Volunteer mission trip. Way back when state conventions had formal partnerships with various countries around the world, through IMB and their personnel of course, my state had a partnership with Kenya. Trips were scheduled. State staff led trips. Those who could put together a team led trips, probably with their trip leader expenses paid. I was an average sized church pastor. Neither me nor my church had the money to make the trip. In today’s dollars, the cost was around $5,000, a good portion of my modest salary. Out of the question.
I felt led to pursue some form of volunteer ministry, either home or abroad. Not knowing any better, I called and made an appointment with the top guy in the state convention. I didn’t know him. Wasn’t on any boards and was totally under the radar. He agreed to meet me and I drove down to the magnificent state HQ building. We had a brief meeting. I shared my interests. He encouraged me in it and prayed with me. I left.
Not long after that I was called by a state staffer and asked to lead a trip to Kenya. The state had budgeted money for trip leaders, so I didn’t have to hit up my church for money. I didn’t know at the time that these partnerships were funded through Cooperative Program revenues and I presumed that all the insiders had spoken for the slots available. The Executive Director had evidently told the staff to ask me to lead a trip. I didn’t ask for it. He didn’t have to do it. But he did. Help a young pastor fulfill what he sees as his calling. I’m still impressed, and blessed by that.
When I’m on my deathbed, if I can still have sentient thoughts some of them will be of the bare hills of Ukambani, the mix of the Kamba and Massai people in the border town where we stayed in a $3 night hotel, the wattle and daub houses and even churches, and the friendly Kamba people.
Thank you State Convention.
A free lunch with a side of encouragement. States have denominational relations people. Sometimes these help with church jobs, sometimes they just cash their paychecks, look and sound good, and not much else. I called they guy and asked for a meeting when he was in my area. The time and place was set. We met. We talked. We ate. He looked me in the eye and said, with great sincerity, that he and the staff would help me in my journey. I believed him. We prayed. He paid the bill. I didn’t really know the guy, he was younger than I and I didn’t expect much but I left that lunch warmed and encouraged. From that day forward, when I would see him, he would remember me by name. Impressive in a state with a few thousand senior pastors. No new church came through that meeting but I was affirmed in my present church and soon became a better pastor, in that strange way that happens when some stranger gives you a boost.
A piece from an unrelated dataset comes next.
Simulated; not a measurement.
{"formula": "Y4ZnAl", "space_group": "P4/mmm", "property": "orbital make-up of the electronic states", "method": {"name": "r²SCAN, with Löwdin's projections of the states", "program": "our DFT code", "known_error": "In our tests on 61 crystals, our DFT code and VASP agreed within 0.05 eV on a centre and 1 point on a share nine times in ten, but another choice of orbitals often changes a share by 10 to 60% of itself, and typically moves a centre by 0.1 eV, or by 0.3 for an early metal's d and 0.7 for a metal's p."}, "notes": ["Our DFT code projects the states on free atoms' orbitals, made orthogonal by Löwdin's method, and our own script averages over energy, so counts and shares are approximate.", "A shell's centre is the mean energy of the middle 80% of its filled states, over all its element's atoms, and its marks are the means around their 10% and 90% points. Its count includes its share of the bonds, so a formally empty shell has one too.", "In our tests against measurement (in arXiv:1505.05245 and arXiv:2007.11150), r²SCAN put the d states of Zn and Cd 1.6 to 3.2 eV too high.", "Energies are from the Fermi level, and states are counted down to −17 eV. A shell may have gaps between its marks, so its centre is a mean and needn't be a level. Weight in a distant band can pull a mark far out, and the centre too.", "Densities of states are of both spins, and are converged to about 5%, except beside narrow peaks and in dips. Those at the Fermi level are averaged over about 0.1 eV, so beside a steep edge they take in its tail.", "The rest of the states lies in shells that aren't named, such as most elements' outer s, or in no orbital, as between the atoms. Most metals' empty p shells aren't projected on, so their neighbours' counts and shares take in part of that weight.", "The d shell of Y is wide enough to take in part of the neighbours' states, so its weight in the filled states and at the Fermi level can be too high.", "The remaining notes are on the crystal's structure and ground state.", "r²SCAN can give a metal moments that are too large, or that the real one lacks, and can choose the wrong order."], "values": {"filled_shells": {"Y 4d": {"electrons_per_atom": 2.2, "centre_eV": -1.33, "lower_mark_eV": -3.8, "upper_mark_eV": -0.2}, "Zn 3d": {"electrons_per_atom": 9.9, "centre_eV": -7.19, "lower_mark_eV": -7.3, "upper_mark_eV": -7.1}, "Al 3p": {"electrons_per_atom": 2.3, "centre_eV": -1.88, "lower_mark_eV": -4.2, "upper_mark_eV": -0.5}}, "states_at_the_fermi_level_per_eV_per_atom": 0.57, "mean_states_per_eV_per_atom_in_ranges_from_the_fermi_level": {"−1.5 to 0 eV": 0.86, "−0.3 to 0 eV": 0.79, "0 to 0.3 eV": 0.59, "0 to 1.5 eV": 0.86}, "shares_at_the_fermi_level_percent": {"Y 4d": 77, "Al 3p": 6, "the rest": 16}, "states_at_the_fermi_level_per_eV_per_atom_of_its_element": {"Y 4d": 0.66, "Zn 3d": 0.008, "Al 3p": 0.22}}, "structure": {"cell": {"a": 3.59, "c": 12.433}, "sites": [["Y", "2g", 0, 0, 0.3519], ["Y", "2h", 0.5, 0.5, 0.1421], ["Zn", "1a", 0, 0, 0], ["Al", "1d", 0.5, 0.5, 0.5]], "relaxed_in": "r²SCAN", "starting_structure": "a calculated one from the Alexandria database"}, "ground_state": {"method": "r²SCAN", "program": "our DFT code", "energy_above_hull_meV_per_atom": 37, "magnetic_order": "antiferromagnetic"}, "notes_on_the_results": {"notes": ["Within 1.5 eV of the Fermi level the density of states, per eV and atom and averaged over about 0.1 eV, is highest (1.15) at the upper end of that range. Within 1.5 eV of the Fermi level it is lowest (0.56) at +0.10 eV."]}, "run_times": {"this_property": ["Our DFT code, r²SCAN single point with density of states, 4 runs (12 atoms, 972-point k-mesh for the density of states, spin-polarised): from 83 s (150 k-points) to 2.4 min (600 k-points) on 16 vCPUs (AMD EPYC), summing to 6.9 min."]}}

Some technical help and back office assistance. The church was a mess. Church finances were a mess. There was no CPA in the church and no one who wasn’t involved in one of the several factions who could be trusted to help fix the mess. Most pastors understand the deal here. Giving was weaponized, leveraged to help one group or punish another. Things were being done that divided the staff. Practices were in place that were probably illegal if not merely unethical. A mess.
I called the state convention finance guy. Voice mail. Why do these guys never answer their phones? Maybe because they are so busy with screwed up church finances. I explained some ofthe problem. He said he had a couple of documents, guides that would help. He would get these to me and I could call him for advice. It was the recipe for success in solving the problem. The staffer was genuinely interested in helping an average sized church with their problem. Thanks state convention.
What these three incidents in my life and ministry share in common is this: I asked for help and got it. I recommend asking. You might be surprised by how willing your state is to help you.
The average church size is 125 on Sunday morning. The median is about 70. Most churches have a single clergy staff. While it looks to me like most of what we have designed at the denominational level is for large churches, multiple staff, most of the denominational people we deal with will fall all over themselves to help the single staff church and pastor.
State conventions are having a tough time. One hopes that they arrive at the place where they are indeed helping churches and pastors and not just collecting funds and occupying nice buildings and staff positions.
Perhaps you have similar experiences.